If you want to have Team Explorer (TE) on your server to create new project like I do, you need to install it BEFORE you install SQL 2008 and apply the TE SP1 also before IF you want to install the client tools as part of the SQL 2008 install which you most likely will to manage backups and verify tables, etc. This problem is fully explained in this KB, Visual Studio 2008 SP1 may be required for SQL Server 2008 installations. If you want to create an all in one server with Studio and Build for example you need to follow the same procedure. Here is an ordered list;
i) Windows (2003/2008) + IIS
ii) VSTS and/or TE 2008
iii) SP1 of VSTS and/or TE (it’s the same one that installs for all version of VS/VS Core, you need to run it once for anything component you have installed)
iv) SQL 2008 + Component like DB, RS, AS, Client Tools, etc (follow the install guide instructions, i’ll try to post an unattended install file when I have one)
v) TFS SP1 (integrated), this will now install WSS properly for both Windows 2003 and Windows 2008 so no need to install it before.
vi) TFS Build + TFS SP1 (which is a different SP then the VS one)
vii) TFS Proxy + TFS SP1
viii) Office components (note this can be anytime I just like to install at the end)
You should then be in business… at least I was. It took about 3h considering I already had a base 2008 VM. The SP takes a long time to install but it works fine. Double-click and wait.

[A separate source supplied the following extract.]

EuCuSb (#194) was studied in DFT (PBEsol), where its lattice constant a equals 4.423 Å and its lattice constant c equals 8.221 Å. Measurements on EuCuSb (P63/mmc) find a = 4.507 Å (X-ray diffraction). cadmium germanium phosphide chalcopyrite was studied in r2SCAN meta-GGA, where its lattice constant a equals 5.761 Å, its lattice constant c equals 10.83 Å, its density equals 4.564 g/cm³, its mean distance to the nearest neighbour equals 2.393 Å and its mean distance from Ge to its 4 nearest neighbours equals 2.336 Å. Experiment gives it a = 5.741, c = 10.775 Å (chalcopyrite, 298 K) and a density of 4.48 g/cm³ (chalcopyrite). Within r2SCAN meta-GGA, LaAl2Si2 (#139) is found to have a lattice constant a of 4.145 Å and a lattice constant c of 11.21 Å. A Se_S center in Cd2Hg2STe3 (#160) (substituted fraction x = 1/4) was studied in r2SCAN meta-GGA, where its lattice constant a equals 4.549 Å, its lattice constant c equals 44.37 Å, its mean distance from the doped site to its 4 nearest neighbours equals 2.743 Å and its change in volume per atom equals 0.714 %. Au substituting for Pb (next to 4 S and 2 Se) in Pb2SSe (P4mm) (6.25% Au) was studied in rVV10, where its lattice constant a equals 4.356 Å, its lattice constant c equals 6.092 Å, its mean distance from the doped site to its 6 nearest neighbours equals 3.066 Å and its change in volume per atom equals -0.174 %. An Y_Ta center (site 3 of 3) in 4Ha-tantalum diselenide (doped with 25% yttrium) was studied in r2SCAN+D3(BJ), where its lattice constant a equals 3.509 Å, its lattice constant c equals 26.14 Å, its mean distance from the doped site to its 6 nearest neighbours equals 2.802 Å and its change in volume per atom equals 5.303 %. Within r2SCAN meta-GGA, a substitutional vanadium impurity at the titanium site in Zr2TiSi2 (#127) (substituted fraction x = 1/6) is found to have a lattice constant a of 6.832 Å, a lattice constant c of 3.762 Å, a mean distance from the doped site to its 4 nearest neighbours of 2.683 Å and a change in volume per atom of -0.704 %. Within r2SCAN meta-GGA, Ga substituting for Pt (site 2 of 3) in Sr2Pt4NiGe3 (P-4m2) (25% Ga) is found to have a lattice constant a of 4.311 Å, a lattice constant c of 10.41 Å, a mean distance from the doped site to its 4 nearest neighbours of 2.598 Å and a change in volume per atom of 1.076 %. Within r2SCAN meta-GGA, Pb substituting for Al in K2AlH5 (P4/mmm) (1 in 4) is found to have a lattice constant a of 5.937 Å, a lattice constant c of 3.750 Å, a mean distance from the doped site to its 6 nearest neighbours of 2.084 Å and a change in volume per atom of 7.270 %. Within r2SCAN meta-GGA, VSi2 (vanadium disilicide) (#139) is found to have a lattice constant a of 3.119 Å and a lattice constant c of 7.746 Å. Within r2SCAN meta-GGA, an Ag_Pt center in RuPt2Al4 (#166) (substituted fraction x = 1/8) is found to have a lattice constant a of 4.224 Å, a lattice constant c of 20.66 Å, a mean distance from the doped site to its 11 nearest neighbours of 2.735 Å and a change in volume per atom of 0.816 %. Within r2SCAN meta-GGA, Se substituting for P in Ca2Ni4PAs3 (P-4m2) (1 in 4) is found to have a lattice constant a of 4.109 Å, a lattice constant c of 9.429 Å, a mean distance from the doped site to its 4 nearest neighbours of 2.429 Å and a change in volume per atom of 1.164 %. Within r2SCAN+D3(BJ), a Pt_Ga center (site 1 of 2) in gamma-gallium selenide (#160) (substituted fraction x = 1/14) is found to have a lattice constant a of 3.782 Å, a lattice constant c of 23.64 Å, a mean distance from the doped site to its 4 nearest neighbours of 2.432 Å and a change in volume per atom of -0.505 %. A Na_Pt center in L12 TiPt3 (#221) (substituted fraction x = 1/24) was studied in r2SCAN meta-GGA, where its lattice constant a equals 3.926 Å, its mean distance from the doped site to its 12 nearest neighbours equals 2.797 Å and its change in volume per atom equals 0.398 %. Within r2SCAN+rVV10, Sb2Se2Te (#166) is found to have a lattice constant a of 4.116 Å and a lattice constant c of 29.77 Å. As measured, it has a = 4.105 Å (tetradymite type). Within r2SCAN meta-GGA, TlSn2Br5 (#69) is found to have a lattice constant a of 11.91 Å, a lattice constant b of 11.91 Å and a lattice constant c of 14.61 Å. Within r2SCAN meta-GGA, an As_Ge center in ordered Sn0.4Ge0.2Si0.4 (#2) (substituted fraction x = 1/6) is found to have a lattice constant a of 4.235 Å, a lattice constant b of 5.933 Å, a lattice constant c of 11.00 Å, a mean distance from the doped site to its 4 nearest neighbours of 2.604 Å and a change in volume per atom of 0.493 %. WCr3 (#225) was studied in r2SCAN meta-GGA, where its lattice constant a equals 5.857 Å. Within r2SCAN meta-GGA, a N_C center in α-yttrium dicarbide (substituted fraction x = 1/16) is found to have a lattice constant a of 3.666 Å, a lattice constant c of 6.165 Å, a mean distance from the doped site to its nearest neighbour of 1.298 Å and a change in volume per atom of -0.830 %. SrPdRuGe2 (#119) was studied in r2SCAN meta-GGA, where its lattice constant a equals 4.205 Å and its lattice constant c equals 10.97 Å. CdAl4Sb4S (Cm) was studied in HSE06 hybrid DFT, where its lattice constant a equals 7.511 Å, its lattice constant b equals 4.336 Å and its lattice constant c equals 17.75 Å. Within r2SCAN meta-GGA, AlVO4 (aluminum vanadate) (#63) is found to have a lattice constant a of 5.498 Å, a lattice constant b of 8.069 Å, a lattice constant c of 5.824 Å, a density of 3.648 g/cm³, a mean distance to the nearest neighbour of 1.739 Å and a shortest distance between two atoms of 1.655 Å. Within r2SCAN meta-GGA, Zr5AlSn2 (#15) is found to have a lattice constant a of 12.52 Å, a lattice constant b of 11.23 Å and a lattice constant c of 5.541 Å. 1T-PtS2 (P-3m1) was studied in r2SCAN+rVV10, where its lattice constant a equals 3.553 Å and its lattice constant c equals 5.124 Å. In the lab, it shows a = 3.537 Å (CdI2 type). LaIrAl3 (#107) was studied in DFT (PBEsol), where its lattice constant a equals 4.278 Å and its lattice constant c equals 10.82 Å. SnSi6C2Ge5 (P1) was studied in r2SCAN meta-GGA, where its lattice constant a equals 3.702 Å, its lattice constant b equals 6.500 Å and its lattice constant c equals 11.14 Å. Au substituting for Ir in IrGe4 (P3121) (1 in 6) was studied in r2SCAN meta-GGA, where its lattice constant a equals 6.254 Å, its lattice constant c equals 7.850 Å, its mean distance from the doped site to its 8 nearest neighbours equals 2.686 Å and its change in volume per atom equals 1.208 %. AsNbO4 (Pc) was studied in HSE06 hybrid DFT, where its lattice constant a equals 5.108 Å, its lattice constant b equals 5.488 Å and its lattice constant c equals 5.686 Å. A Cu_Ag center in Mg2La3Ag (#123) (substituted fraction x = 1/4) was studied in r2SCAN meta-GGA, where its lattice constant a equals 3.918 Å, its lattice constant c equals 11.67 Å, its mean distance from the doped site to its 8 nearest neighbours equals 3.233 Å and its change in volume per atom equals -1.006 %. Within r2SCAN meta-GGA, a Sn_Zn center in Ni9ZnSb2 (#123) (substituted fraction x = 1/4) is found to have a lattice constant a of 3.661 Å, a lattice constant c of 10.89 Å, a mean distance from the doped site to its 12 nearest neighbours of 2.591 Å and a change in volume per atom of 0.986 %. Within DFT (PBEsol), a Ge_Cu center in orthorhombic SrCuO2 (substituted fraction x = 1/8) is found to have a lattice constant a of 3.546 Å, a lattice constant b of 15.94 Å, a lattice constant c of 4.009 Å, a mean distance from the doped site to its 4 nearest neighbours of 1.858 Å and a change in volume per atom of 1.033 %. EuPdP (#194) was studied in DFT (PBEsol), where its lattice constant a equals 4.109 Å and its lattice constant c equals 8.100 Å. In experiments on EuPdP (P63/mmc), a = 4.15, c = 8.112 Å (Ni2In type).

Note that this is the way I did it. I just read a few minutes ago that if you are starting fresh you can install SQL 2008 with everything you need and then install VS on top of it and then apply the SP. That sounds weird to me since a version of VS SP will be already installed when you try to install VSTS RTM… would that work… I haven’t tried. According to Aaron it should… Hold off on installing SQL 2008 if you have Visual Studio 2008 RTM installed – for now (see on the bottom of this post). I know what I just documented works I’ve done that.
2) Upgrade SQL
Well that’s a bit trickier, Chris Rathjen from Microsoft sent me this info about that upgrade path
i. Start downtime
ii. Upgrade SQL2005 to SQL2008; AT will stop working at this step
iii. Apply TFS SP1 (and VS sp1 if the client is on the AT); AT will work again
iv. Verify full functionality
v. End downtime
If you apply SP1 before the upgrade, there’s an extra step:
i. Start downtime
ii. Apply TFS SP1 (and client…)
iii. Upgrade SQL2005 to SQL2008; AT will stop working at this step
iv. Repair TFS AT; AT will work again
v. Verify functionality
vi. End downtime
Well there you have it a somewhat complete picture of the upgrades and installs of the various Service Packs. It was much less painful than the VS 2005 experience and I have to give kudos to Microsoft for that. That was a hard experience. I hope this will be useful to you, and don’t hesitate to leave me a comment if you have any issues and I will get answers for you.